Craigslist. In an effort to merge the future with the past, I have enlisted Craigslist.org to help in the apartment hunting. They do list Austria. They do list Vienna. (Amazing, this Internet.)
Here are a few 2007 listings for Vienna over these last few days:
• Penthouse studio, 1st district (near St. Stephans) - 1,000 EUR. Looks fine, but very small.
• 2 BR cosy, spacious apartment (across from Schönbrunn Palace) – 1,250 EUR. Cosy and spacious are contradictory but that’s ok. Looks very nice, but small. I wonder if Schönbrunn Palace is renting.

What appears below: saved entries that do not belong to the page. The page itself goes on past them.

According to ML-r²SCAN+rVV10, from the Fermi surface, Ir2Tb2Y in Immm has a mean plasma frequency of 3.7 eV. According to ML-r²SCAN, CaMg2Pt10SbSn2 in Pm has a plasma frequency of 3.4 eV. At the ML-r²SCAN level, Ti9C6Bi2 in Cm shows a plasma frequency of 2.5 eV. According to ML-r²SCAN, Au6HfNb2 in R-3m has a plasma frequency of 3.6 eV.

Properties predicted by machine learning for materials that may not exist (not simulated directly):

We ran ML-HSE06 + spin-orbit coupling on Al0.5Ga0.5P/Si0.5625Ge0.4375 on In0.3125Ga0.6875P(001) (remark: this method failed a lab check) and found that its hole barrier from Al0.5Ga0.5P into Si0.5625Ge0.4375 is -0.78 eV.

We ran ML-HSE06 + spin-orbit coupling on the In0.3125Ga0.6875As0.4375P0.5625/GaSb0.375As0.625 heterojunction grown on GaAs(001) (remark: this method failed a lab check) and found that its hole barrier from In0.3125Ga0.6875As0.4375P0.5625 into GaAs0.625Sb0.375 is -0.75 eV.

When the Ge0.59375Si0.40625/Ge0.53125Si0.46875 heterojunction grown on Si0.65625Ge0.34375(001) is calculated with ML-HSE06 + spin-orbit coupling (remark: this method failed a lab check), the hole barrier from Si0.40625Ge0.59375 into Si0.46875Ge0.53125 is 0.08 eV.

We ran ML-HSE06 + spin-orbit coupling on the Ga0.875In0.125Sb/Cd0.6875Zn0.3125Se heterojunction grown on GaSb(001) (remark: this method failed a lab check) and found that its hole barrier from In0.125Ga0.875Sb into Zn0.3125Cd0.6875Se is 1.39 eV.

When the Si0.625Ge0.25Sn0.125/Ge0.8125Si0.1875 heterojunction grown on Si0.75Ge0.25(001) is calculated with ML-HSE06 + spin-orbit coupling (remark: this method failed a lab check), the hole barrier from Si0.625Ge0.25Sn0.125 into Si0.1875Ge0.8125 is -0.16 eV.

When In0.3125Ga0.6875As0.5625Sb0.4375/Zn0.25Mg0.75Se0.0625Te0.9375 on InP(001) is calculated with ML-HSE06 + spin-orbit coupling (remark: this method failed a lab check), the hole barrier from In0.3125Ga0.6875As0.5625Sb0.4375 into Zn0.25Mg0.75Se0.0625Te0.9375 is 0.87 eV.

We ran ML-HSE06 + spin-orbit coupling on the CdTe0.0625S0.9375/GaAs heterojunction grown on InP(001) (remark: this method failed a lab check) and found that its hole barrier from CdS0.9375Te0.0625 into GaAs is -1.20 eV.

When AlSb/Zn0.4375Mg0.5625Se on AlSb(001) is calculated with ML-HSE06 + spin-orbit coupling (remark: this method failed a lab check), the hole barrier from AlSb into Zn0.4375Mg0.5625Se is 1.46 eV.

formula & space group & case & theory & remark & result \\
\hline
wurtz-stannite Ag2CdSnS4 & - & - & ML-r2SCAN+rVV10 & - & heat of formation -0.43 eV per atom \\
CsNaAg2Te2 & P-3m1 & - & ML-r²SCAN & - & clamped-ion permittivity ε_∞ computed with the r2SCAN functional 6.91 \\
Tb3Cu3InSb2 & P-3m1 & (10-10) surface plane & ML-r²SCAN & - & E_surf 1.20 J/m2 \\
amorphous Hf52Si36P12 oxide & - & - & ML-r2SCAN with HSE06's shift & a learned potential made the glass; this method failed a lab check & predicted Tauc band gap 5.99 eV \\
Bi11Sc2O20 & P1 & - & ML-r2SCAN+U & - & heat of formation -1.67 eV per atom \\
IrPt2O6 & P4 & neutral vacant Pt site, Pt-rich & ML-r²SCAN & - & energy of formation 3.39 eV \\
Th3Ge2 & P4/mbm & - & ML-r²SCAN & - & unscreened plasma frequency 3.07 eV \\
C & P63/mmc & isolated As solute atom & ML-r2SCAN+rVV10 & - & heat of solution ΔH_sol from the pure element 6.08 eV \\
Zn2GeP4 & Pnma & (001) surface plane, from the bulk band edges & ML-r²SCAN & - & ionization energy 5.05 eV \\
Cs3Te2S & C2/m & - & ML-HSE & - & predicted band gap E_g 1.70 eV \\
Th4NiGe8 & Pmm2 & (001) surface plane & ML-RPBE & - & ΔE_N (RPBE) -0.57 eV \\
Al0.5625Ga0.4375As0.5Sb0.5/InP0.125As0.875 heterojunction on a (001) InP substrate & - & - & ML-HSE06 + SOC & this method failed a lab check & valence band step from InAs0.875P0.125 to Al0.5625Ga0.4375As0.5Sb0.5 0.07 eV \\
KNaSb2Se4 & P2/c & - & ML-HSE & - & predicted band gap E_g 1.45 eV \\
R-3c Ti2O3(0001) on R3m BaTiO3(11-20) & - & - & ML-r2SCAN+rVV10 with HSE06 band edges & this method failed a lab check & electron injection barrier 0.20 eV \\
C12H18 & P-1 & (101) surface plane, from the bulk band edges & ML-r²SCAN & - & ionization energy 5.58 eV \\
La2Y2CoN & P4/mmm & - & ML-r2SCAN+rVV10 & - & heat of formation -0.58 eV per atom \\
YHf3N2 & P63/mmc & (10-10) surface plane & ML-RPBE & - & ΔE_H (RPBE) -1.12 eV \\
monolayer ZrNCl on Ir(110) & - & - & ML-r2SCAN+rVV10 with HSE06 band edges & this method failed a lab check & electron injection barrier 0.12 eV \\
Bi(SH)S & Pnma & Bi antisite on the S site & ML-r2SCAN+rVV10 with HSE06 band edges & further charges may be stable & (+/0) thermodynamic transition level above the valence band edge 1.08 eV \\
ordered Mg0.75Zn0.25O & P-43m & Pt at the Mg position, in the growth that favours it most & ML-r2SCAN with HSE06 band edges & further charges may be stable & formation energy ΔE_f with the Fermi level at the center of the bandgap 2.56 eV \\
cubic GaN(110) contacted by hexagonal Co(0001) & - & - & ML-r2SCAN+rVV10 with HSE06 band edges & this method failed a lab check & electron injection barrier 0.94 eV \\
crystalline Sc in contact with a-SiO2 & - & - & ML-r²SCAN & a learned potential made the glass & unrelaxed work of adhesion 4.13 J/m2 \\
WS2(0001) contacted by SrAg5(10-10) & - & - & ML-r2SCAN+rVV10 with HSE06 band edges & this method failed a lab check & electron injection barrier 0.45 eV \\
CaPd2O2(SeO4) & Pnma & - & ML-r²SCAN & - & shear elastic modulus 28.5 GPa \\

• Cheap nice accommodations in the heart of Vienna – 200 EUR. Must be an apartment rental service. For short trips. Actually not a bad idea. That would be nice to go and stay a month, without having to pay a hotel. For a week—a hotel.
Do you remember the Hotel Sacher, right next to the Vienna Opera, that I mentioned in the first few days of this journal? I had a coffee here for 22s or something like that. I just checked Expedia.com for Vienna and found them. Rates for September 2007 are $768.27 PER NIGHT. Holy cow! Now I know why only royalty stays there. It IS FIVE STARS and looks pretty exclusive. Probably worth it.
I am not certain if the Austrians still use the Austrian schilling (probably not), since they are an EU member where the Euro reigns supreme. FYI – the U.S. dollar reigns in the poo-poo-house when compared to the Euro nowadays. It’s pathetic—I can’t afford to live in the U.S., I can’t afford to travel to Europe. What to do?
We’ll compare the above 2007 rates to whatever I paid in 1971 in the near future.
Is it comforting to know that some things never change? Apartment hunting is not fun now, it wasn’t fun 36 years ago.